Cambridge-based developer Carpenter and Co. partnered with LaSalle Hotel Properties of Bethesda, Maryland, to convert the historic, granite-faced Charles Street Jail into a hotel.

The 298-room Liberty Hotel opened in September 2007, and developers worked to preserve much of the original 1851 building’s character and history, including the 90-foot-tall central atrium that now serves as the lobby, which is “especially stunning,” said Nicole Gagnon, public relations and marketing manager for the hotel. The lobby rotunda is flooded with light from massive, intricate windows and is wrapped with catwalks that still have their original wrought-iron handrails. The jail’s former exercise yard is now a courtyard for guests.

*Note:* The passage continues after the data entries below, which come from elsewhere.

Pd-Au-Cu-Sn compound Pd2AuCuSn4, (10-10) film, thickness of about 11 Å, with substitution of the outermost Sn by In / HSE06 / calculated band gap 0.00 eV
Mg-La compound Mg8La, (110) film, slab thickness ca. 14 Å, Miller indices {100} referred to the underlying cubic lattice / HSE06 / calculated band gap 0.00 eV
Rb5AgAs2 in R-3m / MS1 / calculated band gap 1.01 eV
calcium silver zinc fluoride CaAg2ZnF8 in C2/m, No. 12 / HSE06 / calculated band gap 0.00 eV
post-perovskite magnesium metagermanate(110) surface, slab thickness = 10.8 Å / LDA / calculated band gap 2.10 eV [lab value: bulk MgGeO3 (Pbca): optical gap = 5.68 eV (polycrystal, 295 K, diffuse reflectance)]
GeSbSe in C2/m, No. 12 / HSEsol / calculated band gap 0.57 eV
KMnTe2 in I-4m2, (100) surface, 6.4 Å film / HSE06 / calculated band gap 0.00 eV
ordered In0.5Al0.5As0.5Sb0.5(100) surface in Pmn21, No. 31, slab thickness = 10.8 Å / HSE12 / calculated band gap 1.91 eV
Sc-Pd-Ga compound ScPdGa in Pnma, No. 62, (001) face, slab thickness = 11.2 Å / r2SCAN / calculated band gap 0.00 eV
BaEuH2Cl2 in Imma / PBEsol / calculated band gap 0.24 eV
lanthanum cobalt germanide LaCoGe3 in I4mm, No. 107, (100) face, slab thickness = 8.6 Å / r2SCAN+rVV10 / calculated band gap 0.00 eV [lab value: bulk LaCoGe3 (I4mm): band gap = 0 eV (a metal, no gap)]
Sc4CoCu3 in P4/mmm / PBEsol / calculated band gap 0.00 eV
AlOCl (aluminium oxychloride) in Pca21, No. 29, sheet, 1-layer / HSE12s / calculated band gap 6.04 eV
Pd-Ag compound Pd7Ag6 in R-3m, No. 166, (10-11) face, slab thickness = 13.3 Å / HSE06 / calculated band gap 0.00 eV
barium palladium germanide BaPdGe3 in I4mm, No. 107, (100) face, slab thickness = 6.8 Å / HSE06 / calculated band gap 0.00 eV
Co-Pt-Ni compound Co3PtNi2 in C2/m, No. 12, (100) face, slab thickness = 11.4 Å / HSE06 / calculated band gap 0.00 eV
ordered Cd0.25Hg0.75As2 in C222, No. 21 / r2SCAN+D4 / calculated band gap 0.00 eV
ordered In0.2Al0.8P0.2Sb0.8(100) surface in I-4, No. 82, slab thickness = 14.4 Å / HSE12 / calculated band gap 1.14 eV
Sc2S3 (scandium(III) sulfide) in C2/c, No. 15, (010) face, slab thickness = 10.8 Å / HSE06 / calculated band gap 2.70 eV [lab value: bulk Sc2S3 (Fddd): band gap = 2.53 eV (powder, diffuse reflection spectroscopy)]
ordered Na0.5Li1.5CO3 in P-3m1, No. 164 / GW (G₀W₀@HSE06) / calculated band gap 6.42 eV
Au-Cu-In compound Au6CuIn2 in P42/mnm, No. 136, (001) face, slab thickness = 8.0 Å / HSE06 / calculated band gap 0.00 eV
ordered Cd0.5Zn0.5S(110) surface in Pmn21, No. 31, slab thickness = 10.2 Å / HSE06 / calculated band gap 2.83 eV
ordered SrSnSe0.5S1.5 in Cm, No. 8 / PBEsol (remark: doubtful: the gap is so narrow that the bands may be crossed or inverted) / calculated band gap 0.08 eV
gold tin antimonide Au3SnSb2 in I4/mmm, No. 139, (100) face, slab thickness = 4.0 Å / HISS / calculated band gap 0.00 eV
MoNi2Cu in P4/mmm, (110) surface, 3.7 Å film / PBEsol / calculated band gap 0.00 eV
V-Ru-Fe compound V5Ru2Fe in I4/mmm, No. 139, (100) face, slab thickness = 4.1 Å / HISS / calculated band gap 0.00 eV
titanium molybdenum carbide Ti4MoC4 in I4/m, No. 87, (100) face, slab thickness = 10.1 Å / r2SCAN+SOC / calculated band gap 0.00 eV
Cu4Hg2PbGeS6Se2 in Cm, No. 8 / N12 / calculated band gap 0.00 eV
Y12SiGeTe6Se4 in C2/m / LDA / calculated band gap 0.00 eV
Mg-La-Zn-In compound MgLaZn2In in I-4m2, No. 119 / HSE06 / calculated band gap 0.00 eV
ZrRh3Ge2 in P63/mmc, (10-10) surface, 3.7 Å film / HSE06 / calculated band gap 0.00 eV
InAl2NAs2, (11-20) film, about 8 Å thick, orientation given in the ordered crystal's axes, with antimony in place of the outermost arsenic / HISS / calculated band gap 2.01 eV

In addition to Clink., visitors can dine at the hotel’s other restaurant, Scampo, which means “escape” in Italian, or enjoy a cocktail at Alibi, a bar located in the jail’s former “drunk tank” area. Guests can also tour the hotel’s history gallery that features historic photos and documents as well as a 16-minute video about the Charles Street Jail and its conversion into the hotel.

Most of the hotel’s rooms are located in the newly constructed guest room tower that is attached to the original building. In place of “Do Not Disturb” signs, guests find a “Solitary” sign with an attached jailer’s key to hang on their doors, Gagnon said.